After hearing Chris Matthews rave about the HBO movie Game Change all last week on Hardball after viewing a preview copy then hearing other pundits and journalists pick up the cheering after a premiere screening at the Newseum late in the week, I was wondering if I would be headed for a letdown after actually watching the docudrama.
Let me add a bit of context before talking about Game Change. I have traditionally drawn a firm line between fiction and non-fiction, and this film would have landed on the fiction side of the equation.
About ten years ago, two things happened that changed my perspective a bit on hard and fast rules in this area.
While attending a small, international conference of film scholars in Wales (with such luminaries as Laura Mulvey, Brian Winston, and Peter Wollen), I became more aware of how the rich tradition of British documentary has shaped cultural understanding of the genre. In the UK, docudramas are considered a subset of documentary while in the US that has not been a conventional understanding of category.
Also, in 2003, I saw the film American Splendor, a brilliant movie that blurs lines with amazing success to present a portrait of cartoonist Harvey Pekar that includes animation, interviews, archival footage from The Late Show With David Letterman, and narrative sequences performed by actors but developed from Pekar’s comic book accounts of his lived experience (books authored by Pekar but drawn by various artists). How to categorize this film? I haven’t any idea, but it is a terrific movie. I also believe it is “true.”
Game Change takes one piece of the nonfiction book by journalists John Heilemann and Mark Halperin called Game Change: Obama and the Clintons, McCain and Palin, and the Race of a Lifetime and crafts it into a film about Sarah Palin’s role as vice presidential candidate alongside John McCain.

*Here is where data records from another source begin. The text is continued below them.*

All values below are estimates from a machine-learned model of what the named method would give, not calculations or measurements. Some random noise has been added.

Property: work of separation after relaxation; system: the In(101)/C-terminated W2C(110) (ζ-Fe2N type) boundary decorated with 6.3 atoms/nm² of Cl (remark: not checked against measurements); ML-r2SCAN value: 0.7 J m-2.
The table lists the ML-r2SCAN separation energy per unit area (after relaxation, impurity kept on the side that minimizes the energy) for TaN-terminated Ta2N(-12-11) (ε-Fe2N type) coated with TiN(001), with 4.9 atoms/nm² of F at the boundary (remark: not checked against measurements) as about 0.57 J m-2.
Property: relaxed separation work; system: the Ta(110)/Ti-terminated Ti2AlN(0001) (211 MAX type) stack with S impurities at 6.5e14 cm⁻² between the layers (remark: not checked against measurements); ML-r2SCAN value: 2.23 J m-2.
The ML-r2SCAN functional places the impurity-modified work of separation for the Sb(0001)-on-NiSi(111) (MnP type) interface carrying Cr at an areal density of 13.2 nm^-2 (remark: not checked against measurements) at 2.02 J m-2.
Note on an overlayer of Au(111) on RhSi(001) (FeSi type) with O at a coverage of 0.87 ML at the buried interface (remark: not checked against measurements): work of separation (relaxed separated slabs minus the joined interface, per unit area, with the impurity on its preferred side) with ML-r2SCAN is 0.33 J m-2.
Result for Mo(110) on Na2O(111) (antifluorite type) with 1/4 ML of Mg where the two meet (remark: this method failed a lab check: a work of adhesion's change between two substrates), ML-r2SCAN+rVV10 level, relaxed film-substrate work of separation: about 1.8 J m-2.
Result for W(110) on Ni2Si(210) (Co2Si type) with Cl at a dose of 5.6e14 cm^-2 between them (remark: this method has passed no lab check, and failed one on pairs that react), ML-r2SCAN+rVV10 level, film-substrate work of separation (including relaxation, with the impurity remaining on the surface where it is more stable): 0.3 J m-2.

It is “true”? That may depend on the viewer’s perspective because parts of the film are certain to be contested, but filmmakers worked closed with the political journalists who wrote the book and conducted additional interviews to try to achieve as much authenticity as possible.
Of course, the lines are blurred further also because so much actual interview footage and elements such as real political ads and Saturday Night Live spoofs are included and integrated into sequences with actors playing key roles. And, the actors do a tremendous job. Chris Matthews said repeatedly that he felt like he was watching Sarah Palin in the film, and I couldn’t agree more. Julianne Moore is terrific as are her co-stars including Woody Harrelson and Ed Harris.
Still, before actually watching, I was lukewarm about the prospect of sitting down and watching the movie. Haven’t we all seen that before? Especially those of us who are political junkies? Watching the film is another matter. I was riveted to the screen.
If you don’t have HBO, find a friend who does and commandeer the small screen. Chris Matthews said he watched it twice in a row (I didn’t do that) and that he’s sure he’ll watch it at least 20 more times in his lifetime (I won’t do that), but I will watch it again with friends (like Denise Franklin) who are clamoring to see Game Change.